▶ Page text
In May 1830 John was encouraged by Governor (Sir) James Stirling to take up land near Cape Leeuwin, at Augusta, where a military post was stationed. With his brothers, he built a cottage and planted a garden, but found the heavy karri forest too hard to clear. Twelve miles (19 km) up the near-by Blackwood River he found better land where he took up another grant, Adelphi, and started again in December 1831. Next year they were threatened with starvation and lived on grass and fish. Their wheat crop failed, their livestock strayed, and they were worn out with hard toil and spare living when their sisters, Fanny and Bessie arrived with their brother Lenox in 1833. Soon afterwards the new house at the Adelphi was burnt down, a severe setback even though the piano, books, guns and most utensils were saved. Next year their mother and sister Mary arrived at Swan River with £1000 of new equipment; they reached Augusta to learn that all these goods were lost in the wreck of the coaster Cumberland.

In spite of these four ruinous years, John decided to start afresh sixty miles (97 km) to the north at the Vasse River where he had taken 3500 acres (1416 ha) in 1832. The brothers and their old nurse sailed for the Vasse in April 1834 and were met by an overland party from Augusta. They landed their goods on the beach and began to cut through the bush to the river a track that became the main street of Busselton. Farther up the river they put up a store hut and soon had other buildings under construction. In September a cow, Yulika, strayed from Augusta, arrived with a calf to provide the new property with its name, Cattle Chosen. Months of sawing, building and clearing made it possible for their mother and sisters to join them. At first their only imports were pork, flour, spirits and wine; all else was makeshift. With much to be done all at once, the hard drudgery continued and nothing was finished. John gloried in his self-reliance and had a hand in everything: he created wheels for a truck, dosed sick Aboriginals, hunted kangaroos, tanned leather, read philosophy, managed everyone and wrote Latin verse. Inspired by his example, the girls made a picnic of their housework, dairying and poultry keeping. First crops did not always succeed, boots and clothes frayed into rags, fleas were everywhere, but each evening under crude slush lamps they found respite in books and music, and writing lively letters to friends and relatives in England. Before long they shipped to Perth their first surplus: sixty-two pounds (28 kg) of butter and half a ton of potatoes. Cheese was soon added to their produce. Their livestock multiplied, wheat growing succeeded and a horse-driven flour-mill was brought from England.

▶ Task details
According to the page text on John and the Vasse River settlement, what was the name of the coaster whose wreck caused the loss of the £1000 of new equipment?

▶ Dataset excerpt
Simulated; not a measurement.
{"formula": "Hf5Sn3", "space_group": "P6_3/mcm", "property": "relaxed structure and ground state", "method": {"name": "PBE", "program": "VASP 6.6.1", "in_general": "The crystal is relaxed with density functional theory in VASP, a plane-wave PAW code, using PBE, a GGA functional, with spin. DFT starts from a learned potential's guess (PET-MAD or PET-OMat) where that lies near the starting structure, and from the starting structure too where the guess goes far. A few collinear magnetic orders are tried wherever a moment survives, and the relaxation keeps the starting symmetry unless such an order lowers it. All this is at 0 K, for perfectly ordered crystals, without zero-point energy, spin–orbit coupling, a Hubbard U or long-range dispersion forces. VASP gives the energies, forces and stresses, and our own optimiser moves the atoms and the cell, with the stress corrected for the finite cutoff."}, "structure": {"cell": {"a": 8.445, "c": 5.727}, "sites": [["Hf", "4d", "1/3", "2/3", 0], ["Hf", "6g", 0.2443, 0, 0.25], ["Sn", "6g", 0.6071, 0, 0.25]], "relaxed_in": "PBE", "starting_structure": "a measured one from the Crystallography Open Database", "before_relaxation": {"space_group": "P6_3/mcm", "cell": {"a": 8.376, "c": 5.737}, "sites": [["Hf", "4d", "1/3", "2/3", 0], ["Hf", "6g", 0.24, 0, 0.25], ["Sn", "6g", 0.615, 0, 0.25]]}}, "values": {"volume_Å3_per_atom": 22.11, "density_g_per_cm3": 11.72, "formation_energy_eV_per_atom": -0.374, "band_gap_eV": 0.0, "magnetic_order": "none"}, "measured": ["Measured at an unlisted temperature: a = 8.376 Å and c = 5.737 Å (Monatshefte für Chemie 91, 1174, 1960; COD 1523285). The relaxed volume is 1.5% larger. In the measured cell, the relaxed fractional coordinates put every atom within 0.07 Å of its measured place."], "notes_on_the_results": {"notes": ["Relaxed Hf₅Sn₃: space group P6_3/mcm, 16 atoms in the primitive cell, 22.11 Å³ per atom, 11.72 g/cm³", "Neighbours: Hf1 has 8 Hf (2 at 2.86 and 6 at 3.56 Å) and 6 Sn at 2.97 Å. Hf2 has 5 Sn (2 at 2.90, 1 at 3.06 and 2 at 3.13 Å) and 10 Hf (4 at 3.53, 4 at 3.56 and 2 at 3.57 Å). Sn has 9 Hf at 2.90 to 3.13 Å and 2 Sn at 3.39 Å.", "Formation energy: −0.374 eV per atom, from hcp Hf (space group P6_3/mmc) and grey Sn (space group Fd-3m).", "Magnetism: no moments. No lower state came from starting with parallel spins.", "Band gap (PBE): none, so it is a metal. The density of states at the Fermi level, averaged over about 0.1 eV, is 0.52 per eV per atom."]}, "run_times": {"this_calculation": ["VASP, PBE single point, 4 runs (16 atoms): from 54 s (96 k-points, light settings) to 5.9 min (96 k-points, spin-polarised, light settings) on 32 vCPUs, summing to 15 min.", "The learned potential PET-OMat, finite-difference Hessian to precondition DFT's relaxation, 2 runs (16 atoms): 8 to 9 s each on 4 vCPUs.", "VASP, PBE relaxation, 2 runs (16 atoms, 2 steps): 2.2 min (96 k-points) and 6.4 min (175 k-points) on 32 vCPUs (Intel Xeon).", "VASP, PBE single point with band energies (16 atoms, 175 k-points, bands at 64 k-points): 15 min on 32 vCPUs (Intel Xeon).", "Together these used 21 vCPU-hours."]}}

▶ Response area
Cumberland